Too often, that slippery striving—and the soullessness that can arise as a result of it—are met with a shrug. Feckless platitudes like “That’s just the cost of doing business” or “It is what it is” are meant to make us feel better about the increasingly yawning gap between the powerful and the powerless. How satisfying, then, when anyone dares to kick the hornet’s nest, and when our pop culture does more than just maintain the status quo. Tony Gilroy did it with Michael Clayton (“Do I look like I’m negotiating?”); Andrew Dominik did it with Killing Them Softly (“America is not a country. It’s just a business. Now pay me.”); Todd Haynes did it with Dark Waters (“The system is rigged!”); Bong Joon-ho did it with Parasite (“They are nice because they are rich.”). And Steven Soderbergh has been doing this his whole damn career.
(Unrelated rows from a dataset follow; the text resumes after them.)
DFT results

1. BiPbO2F in P21/m, monoclinic, substitutional indium on the lead site, 1 out of 6: DFT (PBEsol) unit-cell parameter a 6.549 Å, unit-cell parameter b 3.844 Å, cell length c 7.632 Å, mean distance between the dopant and its 4 nearest neighbours 2.217 Å, per-atom volume change ΔV/V0 -0.649 %
2. Mg2Si in Fm-3m: r2SCAN meta-GGA unit-cell parameter a 6.338 Å, theoretical density 2.001 g/cc, mean distance to the closest neighbouring atom 2.744 Å, minimum distance between any two atoms 2.744 Å; vs observed: a = 6.338 Å (cubic), density = 2 g/cm³ (293 K, approximate value)
3. NbTi5HfN7 in Imm2, orthorhombic, substitutional molybdenum on the titanium site (site 5 of 5), dopant: Mo, 10%: r2SCAN meta-GGA unit-cell parameter a 3.040 Å, unit-cell parameter b 4.319 Å, cell length c 21.42 Å, mean distance between the dopant and its 6 nearest neighbours 2.192 Å, per-atom volume change ΔV/V0 0.387 %
4. 1T-TaS2 in P-3m1, Pb substituting for Ta, 25% Pb: r2SCAN+D3(BJ) unit-cell parameter a 3.623 Å, cell length c 5.750 Å, mean distance between the dopant and its 6 nearest neighbours 2.709 Å, per-atom volume change ΔV/V0 12.63 %
5. BaH2SiP4O14 in P-1, triclinic, substitutional nitrogen on the oxygen site (site 5 of 7), dopant: N, 7.14%: HSE06 hybrid DFT unit-cell parameter a 4.663 Å, unit-cell parameter b 6.589 Å, cell length c 9.192 Å, d_avg (doped site to nearest atom) 1.034 Å, per-atom volume change ΔV/V0 0.632 %
6. ZrNi4Ga in F-43m, Pb substituting for Ga, 1 in 4: r2SCAN meta-GGA unit-cell parameter a 6.784 Å, mean distance between the dopant and its 16 nearest neighbours 2.891 Å, per-atom volume change ΔV/V0 2.397 %
7. galena (PbS) in Fm-3m, Cu substituting for Pb, 12.5% Cu: r2SCAN+rVV10 unit-cell parameter a 5.880 Å, mean distance between the dopant and its 6 nearest neighbours 2.801 Å, per-atom volume change ΔV/V0 -3.106 %
8. K2TeBr4I2 in I4/m, tetragonal, substitutional bismuth on the tellurium site, 1 out of 4: r2SCAN meta-GGA unit-cell parameter a 7.673 Å, cell length c 11.46 Å, mean distance between the dopant and its 6 nearest neighbours 2.874 Å, per-atom volume change ΔV/V0 0.470 %
9. Ta4N5 in I4/m, Sb substituting for Ta, 25% Sb: r2SCAN meta-GGA unit-cell parameter a 7.110 Å, cell length c 4.242 Å, mean distance between the dopant and its 6 nearest neighbours 2.163 Å, per-atom volume change ΔV/V0 6.616 %
10. Fe6BSi2 in P31m: r2SCAN meta-GGA unit-cell parameter a 6.158 Å, cell length c 2.930 Å
11. In2Pt3 in P63/mmc, hexagonal, substitutional thallium on the indium site (site 2 of 3), 1 out of 16: r2SCAN meta-GGA unit-cell parameter a 5.613 Å, cell length c 13.87 Å, mean distance between the dopant and its 6 nearest neighbours 2.784 Å, per-atom volume change ΔV/V0 0.351 %
12. Nb4N5 in I4/m, tetragonal, substitutional indium on the niobium site, 1 out of 16: r2SCAN meta-GGA unit-cell parameter a 6.933 Å, cell length c 4.275 Å, mean distance between the dopant and its 6 nearest neighbours 2.217 Å, per-atom volume change ΔV/V0 1.434 %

Computed values

Calculations on Li4CoSnO6 (C2) (double counting: following, kelvin: 600) with PBEsol+DMFT at 600 K yield a relative spectral weight of the magnetic ions at the poorer edge of that gap of 75 %.
With PBEsol+DMFT at 600 K, we obtain for MnSrBr4 (No. 10) a relative spectral weight of the magnetic ions at the poorer edge of that gap of 0.0 %.
With PBEsol+DMFT at 600 K, we obtain for orthorhombic YMnO3 (Pnma) (double counting: following, kelvin: 600) a relative spectral weight of the magnetic ions at the poorer edge of that gap of 65 %.
Calculations on Sr2VO3Cl (P4/nmm) (double counting: following, kelvin: 600) with PBEsol+DMFT at 600 K yield a relative spectral weight of the magnetic ions at the poorer edge of that gap of 84 %.
Calculations on MnTlCl3 (No. 62) with PBEsol+DMFT at 600 K yield a relative spectral weight of the magnetic ions at the poorer edge of that gap of 5 %.
With PBEsol+DMFT at 600 K, we obtain for CaFeO2 (P-421m) (double counting: following, kelvin: 600) a relative spectral weight of the magnetic ions at the poorer edge of that gap of 79 %.
Calculations on CaNiPt3O8 (R-3m) with PBEsol+DMFT at 600 K yield a relative spectral weight of the magnetic ions at the poorer edge of that gap of 0.0 %.
Calculations on Ga4MnCdS8 (No. 81) (double counting: following, kelvin: 600) with PBEsol+DMFT at 600 K yield a relative spectral weight of the magnetic ions at the poorer edge of that gap of 5 %.
With PBEsol+DMFT at 600 K, we obtain for Sr2RuO3Cl (P4/nmm) (double counting: following, kelvin: 600) a relative spectral weight of the magnetic ions at the poorer edge of that gap of 0.0 %.
Calculations on thiospinel CoRh2S4 (Fd-3m) (double counting: following, kelvin: 600) with PBEsol+DMFT at 600 K yield a relative spectral weight of the magnetic ions at the poorer edge of that gap of 25 %.
With PBEsol+DMFT at 600 K, we obtain for MoLiCs2Cl6 (No. 44) (double counting: following, kelvin: 600) a relative spectral weight of the magnetic ions at the poorer edge of that gap of 76 %.
With PBEsol+DMFT at 600 K, we obtain for MoCrO4 (No. 65) a relative spectral weight of the magnetic ions at the poorer edge of that gap of 0.0 %.
With PBEsol+DMFT at 600 K, we obtain for KNiO2 (C2/m) (double counting: following, kelvin: 600) a relative spectral weight of the magnetic ions at the poorer edge of that gap of 47 %.
With PBEsol+DMFT at 600 K, we obtain for RhFeSbO6 (No. 102) (double counting: following, kelvin: 600) a relative spectral weight of the magnetic ions at the poorer edge of that gap of 0.0 %.
Calculations on CoLi2TeO6 (No. 1) (double counting: following, kelvin: 600) with PBEsol+DMFT at 600 K yield a relative spectral weight of the magnetic ions at the poorer edge of that gap of 71 %.
With PBEsol+DMFT at 600 K, we obtain for Ti3MnO6 (No. 1) (double counting: following, kelvin: 600) a relative spectral weight of the magnetic ions at the poorer edge of that gap of 75 %.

The C–vacancy complex (C<sub>O</sub>–V<sub>O</sub>) in o-HfO<sub>2</sub> (Pca2<sub>1</sub>) (charge -1, spin 1/2, on the O site with 3 Hf at a mean 2.10 Å and the O site with 4 Hf at a mean 2.18 Å, about C1 symmetry, nucleus: O with 4 Hf at 2.13 to 2.27 Å, 2.15 Å from the atom with the most spin) was studied in PBEsol on HSE06 geometries (remark: this charge is never the stable one; the electron may be partly the host's own), where its isotropic ¹⁷O hyperfine coupling a equals -16.2 MHz, its axial ¹⁷O hyperfine coupling b (A∥ = a + 2b) equals -2.03 MHz, its quadrupole coupling eQVzz/h of ¹⁷O equals -1.12 MHz and its net spin on the atom (in its Voronoi cell) equals 0.016 electrons. Interstitial Cu in α-quartz SiO2 (P3221) (charge 0, spin 1/2, about C2 symmetry, nucleus: O with 2 Si at 1.62 Å, 4.57 Å from the atom with the most spin, mean of 2 alike) was studied in HSE06 (remark: this charge is never the stable one), where its isotropic ¹⁷O hyperfine coupling a equals -4.89 MHz, its axial ¹⁷O hyperfine coupling b (A∥ = a + 2b) equals -1.17 MHz, its quadrupole coupling eQVzz/h of ¹⁷O equals -4.95 MHz, its field-gradient asymmetry η equals 0.31, its net spin on the atom (in its Voronoi cell) equals 0.007 electrons and its net s spin on the atom (in its PAW sphere) equals 0.001 electrons.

{"compound": "SnCdBr6", "space_group": "R-3", "method": "PBEsol", "volume [Å³/atom]": 29.1}
{"compound": "ScPd2Al3", "space_group": "P6/mmm", "method": "HSE03", "volume [Å³/atom]": 16.7}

Every few years, Soderbergh presents to us a portrait of individual resistance: Erin Brockovich, Che, The Informant, High Flying Bird, The Laundromat. They’re not all perfect (Meryl Streep in brownface in the latter film was a particularly bad move), but they’re organized by a guiding principle: that there is dignity in taking on the unjust, in making life hell for the elite, and in defending the people who might not be able to fight back for themselves. Erin Brockovich serving Hinkley’s poisoned water to PG&E’s short-changing lawyers. Che sharing an orange with a comrade in a moment of quiet solidarity. Ray Burke outsmarting the NBA team owners and their “game on top of a game.” Soderbergh’s filmography is built on these subversive moments, and 20 years on, Traffic remains his most ambitiously sprawling examination of the failures of our trusted institutions.
The decade before Soderbergh took on Traffic was populated first by the indie character studies that announced his arrival (Sex, Lies, and Videotape; King of the Hill) and then by the kind of jazzy genre films that would define his mainstream success (Out of Sight, The Limey). But Traffic, his collaboration with screenwriter Stephen Gaghan (who drew on his own experiences with drug addiction to inform his adaptation of the 1989 British series Traffik), was an obvious broadening of scale. Three overlapping storylines. A deep ensemble populated by Hollywood A-listers (Michael Douglas, Catherine Zeta-Jones, Dennis Quaid, Viola Davis, Salma Hayek), character actors (Benicio del Toro, Albert Finney, Don Cheadle, Luis Guzmán), and up and comers (Erika Christensen, Topher Grace). A major narrative set in Mexico, told exclusively in Spanish. Most essential to the project, and what would shape so much of Soderbergh’s subsequent cinematic perspective, was a willingness to poke at the top-down hierarchies we are consistently told are necessary for society’s proper functioning. But if the decades-long War on Drugs, which was championed by wonks, bureaucrats, and politicians on both sides of the Republican/Democrat divide and transformed community policing into a more militarized, racialized version of localized warfare that disproportionately affected Black people and people of color, is so right, then why is it still such a failure on an international scale?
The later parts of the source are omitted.